Work task: According to the text about a device temperature regulator, in which respects can the regulator be reduced by having fewer parts and a simpler configuration of pipes and the like? List all of them.

Reading passage:
━━━━━━━━━━━━━━━━━━━━

Thus, the device temperature regulator can perform both warm-up and cooling of the target device by selectively supplying the cold heat or hot heat to the working fluid flowing through the fluid passage using the heat supply member. Therefore, the device temperature regulator can be reduced in size, weight and cost by decreasing the number of parts therein and simplifying the configuration of pipes and the like.
Specifically, in the device temperature regulator, the working fluid in the fluid passage is condensed when the cold heat is supplied from the heat supply member to the working fluid flowing through the fluid passage while cooling the target device. Then, the liquid-phase working fluid in the fluid passage flows from the lower connection portion into the device heat exchanger due to a head difference between the liquid-phase working fluid condensed in the fluid passage and the liquid-phase working fluid in the device heat exchanger. The working fluid inside the device heat exchanger absorbs heat from the target device to evaporate, and then the working fluid that has been brought into the gas phase flows from the upper connection portion to the fluid passage. The working fluid in the fluid passage is cooled and condensed again by the heat supply member, and then flows from the lower connection portion into the device heat exchanger. By such circulation of the working fluid, the device temperature regulator can cool the target device.

━━━━━━━━━━━━━━━━━━━━

Recorded information:
formula; symmetry; system; measured; functional; remark; result
rhombohedral RbCeSe2; R-3m; -; -; r2SCAN+rVV10; -; formation energy per atom -2.0 eV atom⁻¹
tetragonal RbMnF4; P4/mmm; -; RbMnF4 (P21/c): volume 15.33 Å³/atom (293 K, diffraction); PBE; -; atomic volume 17 Å³/atom
triclinic NaLuSi2O4(OH)4; P1; -; -; r2SCAN+rVV10; -; formation energy per atom -2.4 eV atom⁻¹
Pa3Sb4; I-43d; -; -; PBEsol; -; atomic volume 26 Å³/atom
rhombohedral CaSb2F12; R-3; -; -; r2SCAN+rVV10; -; atomic volume 14 Å³/atom
triclinic (SBrF2)(BF4); P-1; -; -; r2SCAN+D4; -; magnetic moment per atom 0.0 μB/atom
tetragonal ordered W0.5Mo0.5F3; P4/mmm; transition: Néel; -; r2SCAN+U fit to orders, Monte Carlo; -; Néel point from a spin-model fit to magnetic orders 291 K
Na2PdC2; Immm; -; -; r2SCAN; -; atomic volume 19 Å³/atom
trigonal chromium selenide bromide; P3m1; -; -; PBE; -; magnetic moment per atom 1.0 μB/atom
monoclinic Tl2ZnI4; P2_1; -; -; PBE; -; "theoretical density 5.37 g/cm³; E_hull (compound itself excluded from the hull) -1 meV/atom; cohesion energy 2.14 eV atom⁻¹"
thiospinel Co2FeS4; -; -; -; r2SCAN; the magnetic order is undecided; magnetic moment per atom 0.0 μB/atom
monoclinic molybdenum(V) chloride; C2/m; -; MoCl5 (NbCl5 type, C2/m): formation enthalpy -530 kJ/mol, or -0.916 eV/atom; PBE; -; formation energy per atom -0.9 eV atom⁻¹
rhombohedral CuCr2VO6; R3; -; -; HSE06; -; electronic band gap at the HSE06 level 1.63 eV
hexagonal Cs2SnGe3O9; P6_3/m; -; -; r2SCAN; -; formation energy per atom -1.9 eV atom⁻¹
Rb2SF6; C2/m; -; -; diffusion Monte Carlo on cohesion (with LDA's fixed nodes); -; E_coh (DMC) 3.27 eV atom⁻¹
TmCo3B2; P6/mmm; -; -; PBE; -; compression modulus 214 GPa
cubic iron diselenide; Pa-3; temperature: 300; -; Boltzmann equation in PET-MAD, on a structure that the potential relaxed and DFT didn't; -; "off-diagonal fraction κ_OD/κ_L at 300 K (phonon Boltzmann transport, MLFF) 2 %; fractional four-phonon scattering rate Γ_4/Γ_tot of heat-carrying phonons at 300 K from the Boltzmann transport equation (BTE) using an ML interatomic potential 5 %; Λ_50 at 300 K (phonon BTE, MLIP) 40.3 nm"
trigonal KAsTeO6; P312; -; -; r2SCANh; -; calculated band gap 4.8 eV
hexagonal TiTaVB6; P-6m2; -; -; r2SCAN; -; compression modulus 290 GPa
triclinic Cr3V5O16; P1; -; -; r2SCAN+U; -; magnetic moment per atom 0.5 μB/atom
orthorhombic NaPrTc2O6; Pmn2_1; -; -; r2SCAN; 4f levels left out; calculated band gap 1.4 eV
monoclinic chromium dibromide; P2_1/c; -; -; r2SCAN+rVV10; -; magnetic moment per atom 0.0 μB/atom
orthorhombic vanadium trichloride; Fddd; -; VCl3 (R-3): density 2.82 g/cm³ (293 K, pyknometry), cohesive energy 3.76 eV per atom (heats of formation); PBE; -; "theoretical density 2.55 g/cm³; E_hull (compound itself excluded from the hull) 13 meV/atom; cohesion energy 3.70 eV atom⁻¹; DOS at E_F 1.08 per eV per atom"
orthorhombic Tl5Pd2F13; Cmmm; -; -; HSE06; -; calculated E_g^dir 2.29 eV
trigonal zinc aluminum sulfide; P3m1; -; ZnAl2S4 (Fd-3m): band gap 3.5 eV (single crystal, 300 K, optical absorption edge); r2SCAN; -; calculated band gap 0.7 eV
monoclinic Cs2TaBr4F2; C2/m; -; -; r2SCAN+rVV10; -; "maximum atomic magnetic moment μ_max 0.33 Bohr magnetons; spontaneous magnetization 0.00 T; FM stabilisation energy against the most favourable competing order -4 meV per magnetic atom"
hexagonal EuPt2Sb; P6_3/mmc; -; -; r2SCAN; -; formation energy per atom -0.8 eV atom⁻¹
TeO2; P-421m; -; "TeO2 (P41212): Young's modulus 45 GPa; TeO2 (tetragonal, P41212): shear modulus 20.42 GPa (293 K, Hill average from single-crystal constants, ultrasonic pulse)"; r2SCAN+rVV10; -; "shear modulus 24.6 GPa; modulus of elasticity in tension 61.8 GPa"
hexagonal U2Al3C4; P6_3/mmc; -; -; r2SCAN; -; "maximum atomic magnetic moment μ_max 1.55 Bohr magnetons; spontaneous magnetization 0.00 T; magnitude of the spin polarization at the Fermi level 0.0 %; FM stabilisation energy against the most favourable competing order -47 meV per magnetic atom"
hexagonal GdNi3Sn2; P6/mmm; -; -; r2SCAN; -; compression modulus 117 GPa
LiLa2AsO6; R-3; -; -; r2SCAN; -; "theoretical density 6.63 g/cm³; cohesion energy 5.78 eV atom⁻¹"
cubic Rb2BaMgBr6; Fm-3m; -; -; r2SCAN; -; electronic dielectric permittivity ε_el (r2SCAN meta-GGA) 2.79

━━━━━━━━━━━━━━━━━━━━

Result below:
- size
- weight
- cost